## WORK REQUIRED
In the records below, find the line that contains "N 4.144 3.988 9.234" and the line that contains "V 0 4.857 7.918", then retype exactly those two lines and every line between them.

## RECORD EXTRACTS

-----

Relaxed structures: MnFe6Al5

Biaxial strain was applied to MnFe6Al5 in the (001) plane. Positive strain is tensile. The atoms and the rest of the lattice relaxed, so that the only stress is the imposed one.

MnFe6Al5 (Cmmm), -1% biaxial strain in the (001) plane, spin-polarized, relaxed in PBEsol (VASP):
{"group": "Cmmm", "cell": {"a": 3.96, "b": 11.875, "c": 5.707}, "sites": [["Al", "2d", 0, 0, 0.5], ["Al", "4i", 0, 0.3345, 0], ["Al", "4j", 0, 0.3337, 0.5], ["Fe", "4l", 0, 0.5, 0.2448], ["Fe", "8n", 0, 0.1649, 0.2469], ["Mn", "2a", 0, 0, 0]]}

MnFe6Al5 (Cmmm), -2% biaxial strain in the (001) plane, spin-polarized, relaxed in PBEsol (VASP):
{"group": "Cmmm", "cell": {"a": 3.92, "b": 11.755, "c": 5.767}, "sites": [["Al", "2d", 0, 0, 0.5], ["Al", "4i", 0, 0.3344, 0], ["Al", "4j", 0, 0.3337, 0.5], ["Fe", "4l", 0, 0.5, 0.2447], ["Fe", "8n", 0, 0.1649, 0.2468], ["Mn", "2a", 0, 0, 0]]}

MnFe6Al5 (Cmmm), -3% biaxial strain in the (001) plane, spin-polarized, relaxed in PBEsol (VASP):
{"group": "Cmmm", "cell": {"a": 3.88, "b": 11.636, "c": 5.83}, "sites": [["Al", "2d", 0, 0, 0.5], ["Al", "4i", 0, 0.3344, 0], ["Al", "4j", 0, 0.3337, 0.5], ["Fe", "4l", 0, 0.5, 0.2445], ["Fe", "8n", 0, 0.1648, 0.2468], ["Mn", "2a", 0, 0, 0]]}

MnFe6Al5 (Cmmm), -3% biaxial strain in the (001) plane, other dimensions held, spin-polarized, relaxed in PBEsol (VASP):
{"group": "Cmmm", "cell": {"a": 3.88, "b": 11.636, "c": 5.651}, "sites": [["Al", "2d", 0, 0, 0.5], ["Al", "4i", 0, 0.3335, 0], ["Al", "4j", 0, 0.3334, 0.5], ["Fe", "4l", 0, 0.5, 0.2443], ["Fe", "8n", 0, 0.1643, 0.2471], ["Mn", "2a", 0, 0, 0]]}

-----

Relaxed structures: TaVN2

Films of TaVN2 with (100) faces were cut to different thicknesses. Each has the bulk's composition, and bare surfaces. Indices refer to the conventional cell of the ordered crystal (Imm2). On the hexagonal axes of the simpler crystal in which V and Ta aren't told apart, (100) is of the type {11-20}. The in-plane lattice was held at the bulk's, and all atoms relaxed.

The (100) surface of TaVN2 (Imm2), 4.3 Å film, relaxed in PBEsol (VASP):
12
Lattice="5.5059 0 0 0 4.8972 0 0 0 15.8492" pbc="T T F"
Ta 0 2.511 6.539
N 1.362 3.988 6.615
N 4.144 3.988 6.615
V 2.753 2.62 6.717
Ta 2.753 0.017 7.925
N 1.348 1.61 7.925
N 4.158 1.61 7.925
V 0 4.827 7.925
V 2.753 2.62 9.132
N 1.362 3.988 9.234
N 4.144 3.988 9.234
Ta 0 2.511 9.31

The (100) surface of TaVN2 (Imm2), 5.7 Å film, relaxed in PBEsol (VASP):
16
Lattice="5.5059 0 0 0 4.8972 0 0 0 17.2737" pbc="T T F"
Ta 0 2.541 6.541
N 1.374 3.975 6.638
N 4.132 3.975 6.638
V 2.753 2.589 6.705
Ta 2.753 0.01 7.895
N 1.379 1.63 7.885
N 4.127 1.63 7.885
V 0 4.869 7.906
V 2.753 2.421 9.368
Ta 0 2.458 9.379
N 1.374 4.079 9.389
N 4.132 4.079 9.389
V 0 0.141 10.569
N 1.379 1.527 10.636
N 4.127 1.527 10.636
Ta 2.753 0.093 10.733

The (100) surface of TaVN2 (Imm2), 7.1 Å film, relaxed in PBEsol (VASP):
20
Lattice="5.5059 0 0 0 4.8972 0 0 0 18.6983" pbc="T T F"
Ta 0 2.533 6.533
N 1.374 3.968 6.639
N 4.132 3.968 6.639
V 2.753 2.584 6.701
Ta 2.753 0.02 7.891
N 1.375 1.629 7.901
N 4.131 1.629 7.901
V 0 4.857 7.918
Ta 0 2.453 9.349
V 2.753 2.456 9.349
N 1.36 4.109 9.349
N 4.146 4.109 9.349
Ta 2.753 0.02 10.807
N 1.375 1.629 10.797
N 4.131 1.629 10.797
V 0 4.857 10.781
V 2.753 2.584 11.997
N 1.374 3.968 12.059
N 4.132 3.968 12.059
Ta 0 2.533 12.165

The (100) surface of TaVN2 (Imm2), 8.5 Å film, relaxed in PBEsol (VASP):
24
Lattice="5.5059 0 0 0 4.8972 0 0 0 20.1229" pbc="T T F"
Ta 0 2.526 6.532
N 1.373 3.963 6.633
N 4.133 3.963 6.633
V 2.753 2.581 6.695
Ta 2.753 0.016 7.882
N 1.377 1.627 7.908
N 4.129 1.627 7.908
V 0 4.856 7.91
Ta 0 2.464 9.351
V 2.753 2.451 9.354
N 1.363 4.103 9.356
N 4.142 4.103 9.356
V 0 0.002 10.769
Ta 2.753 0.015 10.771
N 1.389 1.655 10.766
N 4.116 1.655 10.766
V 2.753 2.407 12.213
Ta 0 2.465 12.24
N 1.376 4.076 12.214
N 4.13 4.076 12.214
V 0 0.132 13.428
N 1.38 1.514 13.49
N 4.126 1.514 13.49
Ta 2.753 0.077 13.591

-----

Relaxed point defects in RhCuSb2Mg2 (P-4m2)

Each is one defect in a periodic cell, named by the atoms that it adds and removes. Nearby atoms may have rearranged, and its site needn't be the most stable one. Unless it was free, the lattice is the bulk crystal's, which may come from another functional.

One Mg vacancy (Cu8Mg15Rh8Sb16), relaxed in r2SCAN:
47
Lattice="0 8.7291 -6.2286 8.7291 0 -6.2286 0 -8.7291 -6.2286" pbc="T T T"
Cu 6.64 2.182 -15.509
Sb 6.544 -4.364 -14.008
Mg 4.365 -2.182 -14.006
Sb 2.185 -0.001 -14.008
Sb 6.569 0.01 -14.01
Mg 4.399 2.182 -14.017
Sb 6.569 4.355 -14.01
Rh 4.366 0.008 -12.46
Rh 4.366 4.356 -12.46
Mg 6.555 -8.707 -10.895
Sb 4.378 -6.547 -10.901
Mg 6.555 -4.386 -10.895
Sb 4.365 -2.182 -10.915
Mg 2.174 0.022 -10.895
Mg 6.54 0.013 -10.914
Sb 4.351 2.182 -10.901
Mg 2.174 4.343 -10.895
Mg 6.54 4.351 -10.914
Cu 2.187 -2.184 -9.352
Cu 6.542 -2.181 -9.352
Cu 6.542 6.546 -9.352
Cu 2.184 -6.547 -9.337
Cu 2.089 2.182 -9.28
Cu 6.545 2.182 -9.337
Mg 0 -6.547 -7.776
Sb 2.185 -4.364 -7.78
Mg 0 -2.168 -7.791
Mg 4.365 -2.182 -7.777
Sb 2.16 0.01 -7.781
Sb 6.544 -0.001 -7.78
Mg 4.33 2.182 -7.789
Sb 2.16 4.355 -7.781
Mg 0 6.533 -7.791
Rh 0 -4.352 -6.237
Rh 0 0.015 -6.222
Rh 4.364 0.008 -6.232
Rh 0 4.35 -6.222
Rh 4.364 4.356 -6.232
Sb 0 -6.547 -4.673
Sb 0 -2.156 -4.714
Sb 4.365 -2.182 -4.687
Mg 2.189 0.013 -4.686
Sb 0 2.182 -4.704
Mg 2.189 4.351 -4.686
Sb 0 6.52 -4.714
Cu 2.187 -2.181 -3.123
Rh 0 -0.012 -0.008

-----

## RESPONSE
N 4.144 3.988 9.234
Ta 0 2.511 9.31

The (100) surface of TaVN2 (Imm2), 5.7 Å film, relaxed in PBEsol (VASP):
16
Lattice="5.5059 0 0 0 4.8972 0 0 0 17.2737" pbc="T T F"
Ta 0 2.541 6.541
N 1.374 3.975 6.638
N 4.132 3.975 6.638
V 2.753 2.589 6.705
Ta 2.753 0.01 7.895
N 1.379 1.63 7.885
N 4.127 1.63 7.885
V 0 4.869 7.906
V 2.753 2.421 9.368
Ta 0 2.458 9.379
N 1.374 4.079 9.389
N 4.132 4.079 9.389
V 0 0.141 10.569
N 1.379 1.527 10.636
N 4.127 1.527 10.636
Ta 2.753 0.093 10.733

The (100) surface of TaVN2 (Imm2), 7.1 Å film, relaxed in PBEsol (VASP):
20
Lattice="5.5059 0 0 0 4.8972 0 0 0 18.6983" pbc="T T F"
Ta 0 2.533 6.533
N 1.374 3.968 6.639
N 4.132 3.968 6.639
V 2.753 2.584 6.701
Ta 2.753 0.02 7.891
N 1.375 1.629 7.901
N 4.131 1.629 7.901
V 0 4.857 7.918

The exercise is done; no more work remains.